- TEXT UNDER STUDY

Friday, March 11, 2011

110311

extremely depressing. watching the water capsize boats, wash cars away, flood plains and roads.
the powerlessness as the walls starting shaking, your world threatening to crumble.

mum says should be thankful for the fact japan is wellprepped for eartherquakes, no buildings toppled cos they were ready for it.
only that tsunami bobian. and the quakes were a little longer.

bless all those caught up in it.
please take care, japan.
-

so depressing
):
was having a good day..
sigh.
okaye this was meant to be for you, huimin.
unconditional.
(:

blogging..
seems a little tedious of late.
too indulgent in fb, twitter and tumblr.
little one-liners for the hour, pictures and illustrations to replace my thousand words.
over indulgence.

specialisation.
a euphemism for forgetting everything else
current affairs, literature, sports are less and less in my life.
free time? why not study matrices and subspaces?
or get the hang of Beta distributions.
there's always himym and glee if you're too tired.
shall make a conscious effort to read the paper, or watch the news.
or todayonline. =/
the world's bigger than what you see, dear..
and you used to care too.

been going through some internal restructuring lately..
probably only my lesbo (quote sei) partner wld have the slightest idea.
don't rly like the idea of vulnerability.
or dependence.
talk to my slightly-leaning index finger.
someway, somehow, things work better.
relations work better if you let them free.
if they mean to come back, they will.
and it doesnt hurt to prepare for otherwise.
(:

rooooar.
please take care my dear friends..
life isnt meant to be a tunnel, chasing the ever-moving light at the end..
you're actually supposed to stop and enjoy the depth of the darkness..
or maybe your eyes are just shut.

from time to time do ask yourself,
is that what you want to look back on, ten years from now?
the stories to tell your grandchildren;
what wld they be?

the more normal i seem to get,
the less i feel.

- TASK REQUIREMENTS
Using the blog post dated Friday, March 11, 2011, answer these short questions.
(a) What does mum say the writer should be thankful for?
(b) Which three sites is the writer "too indulgent in"?
(c) Which three things are "less and less" in the writer's life?

- THE DATA

Al 5.466 2.944 4.68
Al -2.352 4.406 4.68
Al 0.386 5.868 4.68
Al 3.124 7.33 4.68
Al 5.277 0.003 5.512
N 1.644 0.218 5.535
Al 8.015 1.465 5.512
N 4.381 1.681 5.535
Al 0.197 2.927 5.512
N 7.119 3.143 5.535
Al 2.935 4.389 5.512
N -0.699 4.605 5.535
Al 5.672 5.852 5.512
N 2.039 6.067 5.535
Al -2.146 7.314 5.512
N 4.776 7.529 5.535
Al 1.362 0.737 7.335
Al 4.107 2.203 7.335
N 0.46 2.407 7.306
N 3.22 3.881 7.306
Al -0.992 5.13 7.33
Al 1.765 6.602 7.331
N -1.873 6.804 7.33
N 0.864 8.265 7.33
N 8.282 0.955 7.352
Al 6.84 3.659 7.356
N 5.948 5.346 7.351
Al 4.502 8.049 7.356
Al 1.554 3.681 8.15
Al 6.622 0.73 8.241
N 3.021 0.934 8.19
Al -1.162 2.21 8.229
N -2.066 3.883 8.245
Al 4.286 5.12 8.229
N 0.661 5.351 8.179
Al -3.498 6.601 8.241
N 3.399 6.801 8.245
Al -0.776 8.044 8.237
N 5.737 2.41 8.251
N -4.403 8.27 8.251
N 1.863 3.101 9.866
Al 2.743 1.452 9.963
Al 0.386 5.865 9.971
N -0.502 7.529 10.048
N 6.895 0.196 10.083
N -0.868 1.661 10.063
Al 5.516 2.927 10.086
Al 8.183 4.366 10.08
N 4.579 4.569 10.063
N -3.206 6.077 10.084
Al 3.168 7.325 10.08
Al 5.847 8.742 10.085
Al 7.969 1.555 10.72
Al 5.623 5.94 10.72
N -0.651 4.549 10.806
N 2.058 5.997 10.805
N 1.665 0.227 10.903
N 4.362 1.668 10.904
Al 0.314 2.88 10.919
N 7.136 3.119 10.917
Al 2.908 4.266 10.918
N 4.787 7.502 10.917
Al -2.078 7.283 11.088
Al 0.581 8.699 11.09
W -0.388 4.904 12.729
W 1.616 5.977 12.727
W 1.808 0.787 12.809
W 3.818 1.858 12.809
W 1.728 3.355 13.1

A slab (Al48N48W5, net moment 2 μB), relaxed in rev-vdW-DF2 with the first 48 atoms held:
101
Lattice="10.556 0 0 -4.6852 8.7729 0 0 0 27.4" pbc="T T F"
N 8.3 0.931 2
N 0.482 2.393 2
N 3.22 3.856 2
N 5.958 5.318 2
N -1.861 6.78 2
N 0.877 8.242 2
Al 1.306 0.851 2.201
Al 4.044 2.313 2.201
Al 6.782 3.775 2.201
Al -1.037 5.237 2.201
Al 1.701 6.699 2.201
Al 4.439 8.161 2.201
Al 6.656 0.716 2.763
N 3.024 0.928 2.84
Al -1.162 2.178 2.763
N 5.762 2.39 2.84
Al 1.576 3.64 2.763
N -2.057 3.853 2.84
Al 4.313 5.102 2.763
N 0.681 5.315 2.84
Al -3.505 6.564 2.763
N 3.419 6.777 2.84
Al -0.767 8.026 2.763
N -4.399 8.239 2.84
N 6.92 0.221 4.64
N -0.898 1.683 4.64
N 1.84 3.146 4.64
N 4.577 4.608 4.64
N -3.241 6.07 4.64
N -0.503 7.532 4.64
Al -0.01 0.019 4.68
Al 2.728 1.482 4.68
Al 5.466 2.944 4.68
Al -2.352 4.406 4.68
Al 0.386 5.868 4.68
Al 3.124 7.33 4.68
Al 5.277 0.003 5.512
N 1.644 0.218 5.535
Al 8.015 1.465 5.512
N 4.381 1.681 5.535
Al 0.197 2.927 5.512
N 7.119 3.143 5.535
Al 2.935 4.389 5.512
N -0.699 4.605 5.535
Al 5.672 5.852 5.512
N 2.039 6.067 5.535
Al -2.146 7.314 5.512
N 4.776 7.529 5.535
Al 1.365 0.739 7.349
Al 4.104 2.202 7.35
N 0.462 2.406 7.31
N 3.22 3.88 7.311
Al -0.993 5.126 7.332
Al 1.77 6.601 7.332
N -1.876 6.803 7.331
N 0.867 8.268 7.332
N 8.285 0.956 7.357
Al 6.834 3.655 7.365
N 5.944 5.343 7.358
Al 4.508 8.05 7.364
Al 6.624 0.736 8.248
N 3.017 0.941 8.229
Al -1.154 2.206 8.244
Al 1.56 3.669 8.168
N -2.068 3.877 8.25
Al 4.285 5.111 8.247
N 0.666 5.344 8.172
Al -3.504 6.602 8.246
Al -0.781 8.053 8.229
N 5.73 2.411 8.28
N 3.405 6.8 8.253
N -4.4 8.276 8.275
N 1.868 3.094 9.89
Al 0.382 5.877 9.947
Al 2.753 1.436 10.033
N -0.508 7.543 10.026
N 6.91 0.207 10.089
N -0.849 1.672 10.093
Al 5.498 2.907 10.14
Al 8.172 4.365 10.08
N 4.559 4.56 10.099
N -3.223 6.071 10.086
Al 3.176 7.333 10.084
Al 5.871 8.746 10.132
Al 7.984 1.56 10.746
Al 5.612 5.931 10.747
N -0.66 4.574 10.796
N 2.044 6.016 10.798
N 7.138 3.119 10.939
N 4.788 7.502 10.941
N 1.676 0.203 11.009
N 4.372 1.642 11.021
Al 0.318 2.925 10.957
Al 2.867 4.286 10.96
Al -2.07 7.256 11.083
Al 0.599 8.679 11.086
W -0.522 5.145 12.693
W 1.488 6.214 12.695
W 1.691 0.981 12.911
W 3.692 2.039 12.922
W 1.631 3.517 13.204

A slab (Al48N48W5), relaxed in PBEsol with the first 48 atoms held:
101
Lattice="10.556 0 0 -4.6852 8.7729 0 0 0 27.4" pbc="T T F"
N 8.3 0.931 2
N 0.482 2.393 2
N 3.22 3.856 2
N 5.958 5.318 2
N -1.861 6.78 2
N 0.877 8.242 2
Al 1.306 0.851 2.201
Al 4.044 2.313 2.201
Al 6.782 3.775 2.201
Al -1.037 5.237 2.201
Al 1.701 6.699 2.201
Al 4.439 8.161 2.201
Al 6.656 0.716 2.763
N 3.024 0.928 2.84
Al -1.162 2.178 2.763
N 5.762 2.39 2.84
Al 1.576 3.64 2.763
N -2.057 3.853 2.84
Al 4.313 5.102 2.763
N 0.681 5.315 2.84
Al -3.505 6.564 2.763
N 3.419 6.777 2.84
Al -0.767 8.026 2.763
N -4.399 8.239 2.84
N 6.92 0.221 4.64
N -0.898 1.683 4.64
N 1.84 3.146 4.64
N 4.577 4.608 4.64
N -3.241 6.07 4.64
N -0.503 7.532 4.64
Al -0.01 0.019 4.68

- YOUR SOLUTION
(a) The fact that Japan is well prepared for earthquakes, with no buildings toppled because they were ready for it.
(b) Fb, twitter and tumblr.
(c) Current affairs, literature and sports.